*EXERCISE*
Decide whether each of these statements agrees with the introducer agreement below, replying yes or no and quoting its deciding words exactly.
1. The Introducer may enter into contracts on behalf of the Company.
2. The Introducer must keep a copy of all communications with Clients pursuant to the agreement.
3. The Client application is to be processed through necessary action for which the Introducer is responsible.

═════ TEXT SHOWN ═════

The Introducer intends to engage in business with the Company in which the Introducer shall introduce
"Clients" to the Company who invest in an Investment Migration "Program" offered by the Company post "Registration".
In consideration of these introductions the Company will pay the
"Introducer Fee" (wherever applicable) & "Success Fee" based on the resulting transactions in accordance with this Agreement;
The Recitals above are hereby incorporated by this reference into the terms of this agreement.
Article 1: TERMS OF AGREEMENT
1.1 THE COMPANY'S REPRESENTATIONS & UNDERTAKINGS
1.1.1 The Company will be responsible to take necessary action deemed essential for the processing and successful outcome of the Client application.
1.1.2 The Company will keep the Introducer updated with any latest news or regulations with regards to the Programs promoted by the Introducer.
1.1.3 The Company will keep the Introducer / Client updated with all the latest progress on the Application.
1.2 THE INTRODUCER'S REPRESENTATIONS & UNDERTAKINGS
1.2.1 The Introducer shall not (and shall ensure that no other person shall) make any public statement, announcement or press release in any forum, format or medium about this agreement, the Products any matter that covers it or its termination, or make any representation, promises, guarantees or warranties or use the Company's name, without the Company's express prior written consent. For the avoidance of doubt, this shall prohibit any announcement, message, mailing or other form of communication in any medium other than a specific, targeted communication to Clients. The Introducer shall retain a copy of all communications with Clients pursuant to this agreement and allow the Company access on reasonable notice to audit such records.
1.2.2 The Introducer in no way should promote himself as agent, partner, employee or representative of the Company.
1.2.3 The Introducer shall not enter into any agreement, contract, transaction or dealing on behalf of the Company.
1.2.4 The Introducer should promote the products clearly without being misleading in any way and shall not engage in false advertising or representations.
1.2.5 The Introducer should not provide an unrealistic expectation as to either results or processing times.

═════ EXTRACTED ENTRIES ═════

formula, space group, case, functional, remark, result
WPtNi2, I-4m2, "(100) surface, 3.6 Å film", vdW-DF3-opt1, -, work function 5.34 eV
Ga₂Fe₆N, "P4/mmm, tetragonal", "Cr(Fe) (12-fold site), 1 out of 24", hybrid DFT (HSE06), "doubtful: the run may have ended in a false, metastable or unconverged electronic or spin state", net magnetic moment of the simulation cell (spin only) 65.24 Bohr magnetons; highest spin moment of any atom 3.400 Bohr magnetons
TaNb2C3, C2/m, "P substituting for C (site 1 of 2), 1 in 18", r2SCAN+rVV10, -, substitution energy 1.69 eV
ZnCd₂MgO₄, "Cmmm, orthorhombic", -, DFT (PBEsol), -, VRH shear modulus G 48.58 GPa; aggregate Young's modulus Y (VRH) 130.0 GPa; Poisson's ratio (Voigt–Reuss–Hill average) 0.338; polycrystalline longitudinal sound velocity 5.452 km s⁻¹; aggregate shear-wave velocity V_S 2.696 km s⁻¹; elastic Debye temperature θ_D 396.3 K
InIr₂W, "P4/mmm, tetragonal", "(110) face, slab thickness = 4.0 Å", DFT (r2SCAN), -, work function 4.73 eV
Au₄PdSc, "C2/m, monoclinic", "(010) face, slab thickness = 8.6 Å", HSE12s, -, calculated energy band gap 0.00 eV
Ca₁₁Sr, "P4/mmm, tetragonal", "Ba(Ca) (site 3 of 5), 1 out of 22", PET-OMAD-S (machine-learned potential), -, substitution energy 0.14 eV
Cu₂Hf, "P6/mmm, hexagonal", "(112̄0) face, slab thickness = 6.3 Å", optB88-vdW, -, electronic density of states near the Fermi level (within about 0.2 eV) 1.044 states/eV per atom
TaCs₂Br₄I₂, "I4/mmm, tetragonal", -, DFT (PBEsol), -, VRH shear modulus G 6.56 GPa; aggregate Young's modulus Y (VRH) 16.57 GPa; c11 21.64 GPa; c12 5.27 GPa; c13 8.52 GPa; c33 16.67 GPa
scheelite-type TcCsO₄, -, "(001) face, slab thickness = 13.9 Å", DFT (r2SCAN), -, CBM depth below vacuum 3.65 eV
Ca2PtAu, P21/m, "(110) surface, 10.2 Å film", SCAN+rVV10, -, electronic density of states near the Fermi level (within about 0.2 eV) 0.361 states/eV per atom
AlPdZr₂, "P4/mmm, tetragonal", "(110) face, slab thickness = 10.6 Å", r2SCAN+D3(BJ), -, γ_surf 1.95 J/m^2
DFT results

## Co₅Pt₆Cu, slab cut parallel to the (010) plane, t_film ≈ 11 Å, surface ∥ parent {110}_tet
optB88-vdW results
net moment: 1.0 μB/atom

## trigonal Li₂IrBr₆ in P3̄1m, #162
vdW-DF2 results
net moment: 0.0 μB/atom

## MnPt5 in C2/m
BLYP results
remark: not the ground state
net moment: 0.7 μB/atom

## tetragonal Rh₅Ni₄ in I4/mmm, #139
r²SCAN+rVV10 results
net moment: 0.8 μB/atom

## GdOCl in P4/nmm
HSE03 results
net moment: 2.3 μB/atom

## rock salt chromium nitride
HSE12 results
remark: not the ground state
net moment: 1.5 μB/atom

## (100) tetragonal NiAu surface in P4/nmm, #129, 11.3 Å thick film
HSE06 hybrid DFT results
remark: doubtful: the cells may be in different spin or electronic states, so their differences needn't come from the stated change
net moment: 0.4 μB/atom

## (010) monoclinic Sc₂V₂O₇ surface in C2/m, #12, 13.3 Å thick film
r²SCAN+D3(BJ) results
net moment: 0.2 μB/atom

## (010) orthorhombic Co₃PdNi surface in Cmcm, #63, 11.2 Å thick film
LDA (VWN) results
net moment: 1.2 μB/atom

## (0001) trigonal Ru₂Co surface in P3̄m1, #164, 6.3 Å thick film
DFT-LDA results
net moment: 0.2 μB/atom

## tetragonal Mn₃Co₄Ga in I4/mmm, #139
HSE06 hybrid DFT results
net moment: 2.0 μB/atom

## (010) monoclinic VTaO₄ surface in P2₁/c, #14, 9.4 Å thick film
r2SCAN meta-GGA results
net moment: 0.3 μB/atom

## tetragonal Y₃Fe₂B₂N₃ in I4/mmm, #139
optB86b-vdW+SOC results
net moment: 0.2 μB/atom

## NiRe2O8 in P-3m1
HISS results
net moment: 0.2 μB/atom

## Co4Ni5 in I4/mmm, (001) surface, 5.2 Å film
HISS results
remark: doubtful: the run may have ended in a false, metastable or unconverged electronic or spin state
net moment: 1.4 μB/atom

## monoclinic Mn₄Co₈Al₂SnSi in C2/m, #12
DFT (PBEsol) results
net moment: 1.1 μB/atom

## (101̄0) trigonal RuIr₂Co₂ surface in P3̄m1, #164, 4.6 Å thick film
DFT-LDA results
net moment: 0.7 μB/atom

## B2 SmTl
HSE06 hybrid DFT results
net moment: 2.9 μB/atom

## (112̄0) hexagonal MnFe₂Ni surface in P6̄m2, #187, 3.7 Å thick film
HSE06 hybrid DFT results
net moment: 2.7 μB/atom

## orthorhombic NpPt in Cmcm, #63
HSE06 hybrid DFT results
net moment: 2.0 μB/atom

## (110) orthorhombic K₂Pd₂CoS₄ surface in Fmmm, #69, 10.5 Å thick film
HSE06 hybrid DFT results
net moment: 0.2 μB/atom

## (101̄0) hexagonal ZrCrGe surface in P6̄2m, #189, 17.5 Å thick film
WC results
net moment: 0.6 μB/atom

## (100) orthorhombic V₂Ni₃ surface in Cmcm, #63, 6.3 Å thick film
r2SCAN meta-GGA results
net moment: 0.8 μB/atom

## (001) monoclinic FePt₃Ga surface in C2/c, #15, 8.7 Å thick film
HSE06 hybrid DFT results
net moment: 0.8 μB/atom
According to DFT (r2SCAN), Ti₂PbSrO₆ [P4/mmm, #123] ((001) biaxial strain, ε = +1.5%) (remark: doubtful: the result may have an error that comes from the set-up or the analysis) has a mean electron effective mass of 0.69 electron masses.

At the DFT-PBEsol level, Al₂GaIn₂P₅ [Cm, #8] (ε_biax = +2.25% in the (100) plane, all other strains zero) shows a mean electron effective mass of 0.11 electron masses.

According to PBE+D3, In2SeS [P-6m2] (+0.8% biaxial strain in the (0001) plane) (remark: doubtful: the gap is so narrow that the bands may be inverted) has a mean electron effective mass of 0.07 electron masses.

According to DFT-PBEsol, Cd₂Mg₂SSeTe₂ [Pmm2, #25] ((001) biaxial strain, ε = +0.5%) has a mean electron effective mass of 0.14 electron masses.

At the DFT (LDA) level, ZnMgSe₂ [P3m1, #156] shows a mean electron effective mass of 0.12 electron masses.

According to DFT-PBEsol, GaAgSeTe [Cc, #9] ((001) biaxial strain, ε = +1.2%) (remark: doubtful: the gap is so narrow that the bands may be inverted) has a mean electron effective mass of 0.04 electron masses.

At the SCAN level, InY₅N₆ [C2/m, #12] shows a mean electron effective mass of 0.32 electron masses.

At the DFT-PBEsol level, λ-Ta2O5 [Pbam] (at 10 GPa) shows a mean electron effective mass of 0.55 electron masses.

{"compound": "BiSnPd2In", "space_group": "#12", "method": "DFT-r2SCAN", "volume [Å3/atom]": 22.6}
{"compound": "AgLiSb2O4", "space_group": "#6", "method": "DFT-PBEsol", "volume [Å3/atom]": 15.1}
{"compound": "TlFe2S2", "space_group": "#139", "method": "DFT-r2SCAN", "volume [Å3/atom]": 17.4}
{"compound": "Ba3AlO", "space_group": "Pm-3m", "method": "PBEsol+D3", "volume [Å3/atom]": 31.2}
Computed values

monoclinic copper zinc aluminum selenide CuZnAlSe₃ (Cm, monoclinic)
functional: DFT (LDA)
remark: doubtful
hole conductivity effective mass (directional harmonic mean): 0.264 m0

tetragonal Sr₂ZnTe₂F₂ (P4̄m2, tetragonal)
functional: DFT-r2SCAN
remark: doubtful
hole conductivity effective mass (directional harmonic mean): 0.820 m0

═════

*EXERCISE OUTPUT*
1. No: "The Introducer shall not enter into any agreement, contract, transaction or dealing on behalf of the Company."
2. Yes: "The Introducer shall retain a copy of all communications with Clients pursuant to this agreement"
3. No: "The Company will be responsible to take necessary action deemed essential for the processing and successful outcome of the Client application."